That wasn’t sealed until the skins race, with the Roar picking backstroke. It was a strength-in-numbers decision, opting not for 50 breaststroke champ Alia Atkinson but instead matching up Kira Toussaint (winner of the 100 back, second in the 200 back, third in the 50 back) and Maria Kameneva (second in the 50 back, third in the 50 free, fourth in the 50 fly) with DC’s Mack, who won the 50 back.

Mack gave it a go, advancing to the final where it took a sensational wall from Kameneva to beat her. But in Mack outlasting Toussaint and Ranomi Kromowidjojo in the semis, she took home 23 points to vault the Trident into third.

“Linnea at the end was amazing,” Apple said. “We were all in the box, super excited for her, and it was huge points for us to get into that third position, especially when we’re fighting for that semifinal spot. Those are the races that will take us to the semifinals. If we lose those, we know we’re going home a week early.”

Mark Nikolaev sealed third by advancing from the first round of the men’s skins, again backstroke, with neither Aqua Centurion progressing. It gave DC Trident 339 points to AC’s 335, capitalizing on a day of stellar relays. Apple in particular was sensational, setting the tone for Day 2 by winning the men’s 100 free in 45.74 for 12 points.

“Coming off those relay performances yesterday, I knew I could probably have a pretty good individual swim, definitely coming in thinking I was in the squad to win the race,” Apple said. “There was a stacked field as there will always be here, so super happy to come away with the W. It kind of set the tone for the whole team going into the session.”

With the 45.98 to lead off the mixed relay, Apple was under 46 seconds twice from flat starts. He went 45.43 to anchor the men’s medley relay, despite the Trident finishing sixth. In the men’s 400 free relay, he anchored with a 45.15 to claw his team from fourth to second. Only Aqua Centurion’s Alessandro Miressi joined him under 46 in that race.

The women battled to a pair of second-place finishes, via the 400 medley relay (Bilquist, Lindsey Kozelsky, Ting Wen Quah, Geer) and the 400 free relay (Perry, Mack, Quah, Bilquist).

The opener gave an indication of what the DC Trident will be this year. With the implementation of jackpot times for Season 2, high-end speed is ever more vital. The Trident lack that ability to steal points like Team Iron (Kromowidjojo, Katinka Hosszu) and the Roar (Adam Peaty, Atkinson, Christian Diener, Marie Wattel). Consequently, they didn’t have a single scorer in the top eight of the match, with Apple (34.5) and Mack (33.0) ninth and 10th, respectively. Pooling their talents via relays is a way to compensate, and they did that ably in the opener.

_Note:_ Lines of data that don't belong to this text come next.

* a-HfO2 with a RuSc overlayer, with 7 interfacial O atoms per nm²: ML-r2SCAN (remark: a learned potential made the glass) unrelaxed Wad 3.84 J m⁻²
* a-Al2O3 with a Hf3Mo overlayer, with 4.5 interfacial O atoms per nm²: ML-r2SCAN (remark: a learned potential made the glass) unrelaxed Wad 2.96 J m⁻²
* a-HfO2 with a crystalline Ir3Sc overlayer: ML-r2SCAN (remark: a learned potential made the glass) unrelaxed Wad 3.55 J m⁻²
* a-SiO2 with an Al3Ru overlayer: ML-r2SCAN (remark: a learned potential made the glass) unrelaxed Wad 0.79 J m⁻²
* a-ZrO2 with a crystalline Ti3MoC4 overlayer: ML-r2SCAN (remark: a learned potential made the glass) unrelaxed Wad 1.53 J m⁻²
* a-Al2O3 with a Tc3Pt overlayer: ML-r2SCAN (remark: a learned potential made the glass) unrelaxed Wad 1.87 J m⁻²
* a-SiO2 with a largely disordered Al overlayer: ML-r2SCAN (remark: a learned potential made the glass) unrelaxed Wad 0.96 J m⁻²
* a-Al2O3 with a largely disordered Tc3Ru overlayer, with 7 interfacial O atoms per nm²: ML-r2SCAN (remark: a learned potential made the glass) unrelaxed Wad 1.84 J m⁻²
* a-SiO2 with an Au3Co overlayer: ML-r2SCAN (remark: a learned potential made the glass) unrelaxed Wad 0.11 J m⁻²
* a-ZrO2 with a crystalline W3Al overlayer: ML-r2SCAN (remark: a learned potential made the glass) unrelaxed Wad 3.10 J m⁻²
* Pt3Cr on amorphous ZrO2: ML-r2SCAN (remark: a learned potential made the glass) unrelaxed Wad 2.10 J m⁻²
* W3Cu on amorphous SiO2: ML-r2SCAN (remark: a learned potential made the glass) unrelaxed Wad 1.26 J m⁻²
* a-Al2O3 with a crystalline Ni3Ti overlayer: ML-r2SCAN (remark: a learned potential made the glass) unrelaxed Wad 2.98 J m⁻²
* a-Al2O3 with a largely disordered TaY overlayer: ML-r2SCAN (remark: a learned potential made the glass) unrelaxed Wad 4.37 J m⁻²
* Mo3W on amorphous Al2O3: ML-r2SCAN (remark: a learned potential made the glass) unrelaxed Wad 2.32 J m⁻²
* a-SiO2 with an IrMg overlayer: ML-r2SCAN (remark: a learned potential made the glass) unrelaxed Wad 1.46 J m⁻²
* a-ZrO2 with a crystalline HfAl overlayer, with 4.5 interfacial O atoms per nm²: ML-r2SCAN (remark: a learned potential made the glass) unrelaxed Wad 3.61 J m⁻²
* GaHf on amorphous ZrO2: ML-r2SCAN (remark: a learned potential made the glass) unrelaxed Wad 2.77 J m⁻²
* a-ZrO2 with a CoIr overlayer, with 2 interfacial O atoms per nm²: ML-r2SCAN (remark: a learned potential made the glass) unrelaxed Wad 2.29 J m⁻²
* largely disordered Tc3Sr on amorphous Al2O3: ML-r2SCAN (remark: a learned potential made the glass) unrelaxed Wad 3.18 J m⁻²
* a-ZrO2 with a largely disordered W overlayer: ML-r2SCAN (remark: a learned potential made the glass) unrelaxed Wad 3.24 J m⁻²
* a-HfO2 with a W3Pb overlayer, with 2 interfacial O atoms per nm²: ML-r2SCAN (remark: a learned potential made the glass) unrelaxed Wad 1.52 J m⁻²
* a-HfSiO4 with a crystalline V overlayer: ML-r2SCAN (remark: a learned potential made the glass) unrelaxed Wad 2.82 J m⁻²
* crystalline Re on amorphous HfSiO4: ML-r2SCAN (remark: a learned potential made the glass) unrelaxed Wad 1.24 J m⁻²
{"formula": "glassy In₀.₅₇Hf₀.₂₃Zn₀.₁₃Sn₀.₀₇O₁.₅₈₅", "xc": "ML-r2SCAN+rVV10", "remark": "a learned potential made the glass", "Young's modulus [GPa]": 115}
{"formula": "glassy HfSiOxNy (Hf:Si = 86:14, O:N = 50:50)", "xc": "ML-r2SCAN+rVV10", "remark": "a learned potential made the glass", "Young's modulus [GPa]": 163}
{"formula": "glassy W₀.₄₁Ta₀.₃₇Zn₀.₂₂O₂.₃₇₅", "xc": "ML-r2SCAN+rVV10", "remark": "a learned potential made the glass", "Young's modulus [GPa]": 56}
{"formula": "glassy Si₀.₅₃La₀.₄₇O₁.₇₆₅", "xc": "ML-r2SCAN+rVV10", "remark": "a learned potential made the glass", "Young's modulus [GPa]": 76}
{"formula": "amorphous Hf75Cu17Al4Si4 oxynitride with 33% N", "xc": "ML-r2SCAN+rVV10", "remark": "a learned potential made the glass", "Young's modulus [GPa]": 149}
{"formula": "amorphous Si79Y21 oxide", "xc": "ML-r2SCAN+rVV10", "remark": "a learned potential made the glass", "Young's modulus [GPa]": 72}
{"formula": "glassy In₀.₇₃B₀.₁₆Ge₀.₁₁O₁.₅₅₅", "xc": "ML-r2SCAN+rVV10", "remark": "a learned potential made the glass", "Young's modulus [GPa]": 98}
{"formula": "glassy Ti₀.₅Ni₀.₁₇B₀.₁₈Te₀.₁₅", "xc": "ML-DFT (r2SCAN)", "remark": "a learned potential made the glass; the modulus is about 15% above a fully relaxed glass's", "Young's modulus [GPa]": 105}
{"formula": "glassy Si₀.₆₂Y₀.₂Al₀.₁₈O₁.₈₁", "xc": "ML-r2SCAN+rVV10", "remark": "a learned potential made the glass", "Young's modulus [GPa]": 82}
{"formula": "amorphous Hf42Fe31Zr15Al12 oxide", "xc": "ML-r2SCAN+rVV10", "remark": "a learned potential made the glass", "Young's modulus [GPa]": 131}
{"formula": "glassy In₀.₂₂Ge₀.₁Se₀.₅S₀.₁₈", "xc": "ML-r2SCAN+rVV10", "remark": "a learned potential made the glass", "Young's modulus [GPa]": 25.3}
{"formula": "glassy Ge₀.₄₁Sb₀.₃₁Te₀.₂₈", "xc": "ML-r2SCAN+rVV10", "remark": "a learned potential made the glass", "Young's modulus [GPa]": 36.1}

The top-end speed on last year’s roster is either elsewhere (Siobhan Haughey on Energy Standard) or opted out (Katie Ledecky). But Apple isn’t living in the past in Budapest.

“The biggest thing is that this season is not last season, so coming in with a fresh mindset, we have a fresh roster,” Apple said. “Most of the rosters got mixed up. So I think we were just coming in, not with expectations of, ‘Oh last year was this; this year is going to be the same.’ We are a strong team, and I think that mixing up the roster helped us a lot. We picked up a lot of good swimmers and we’re feeling good going into match two.”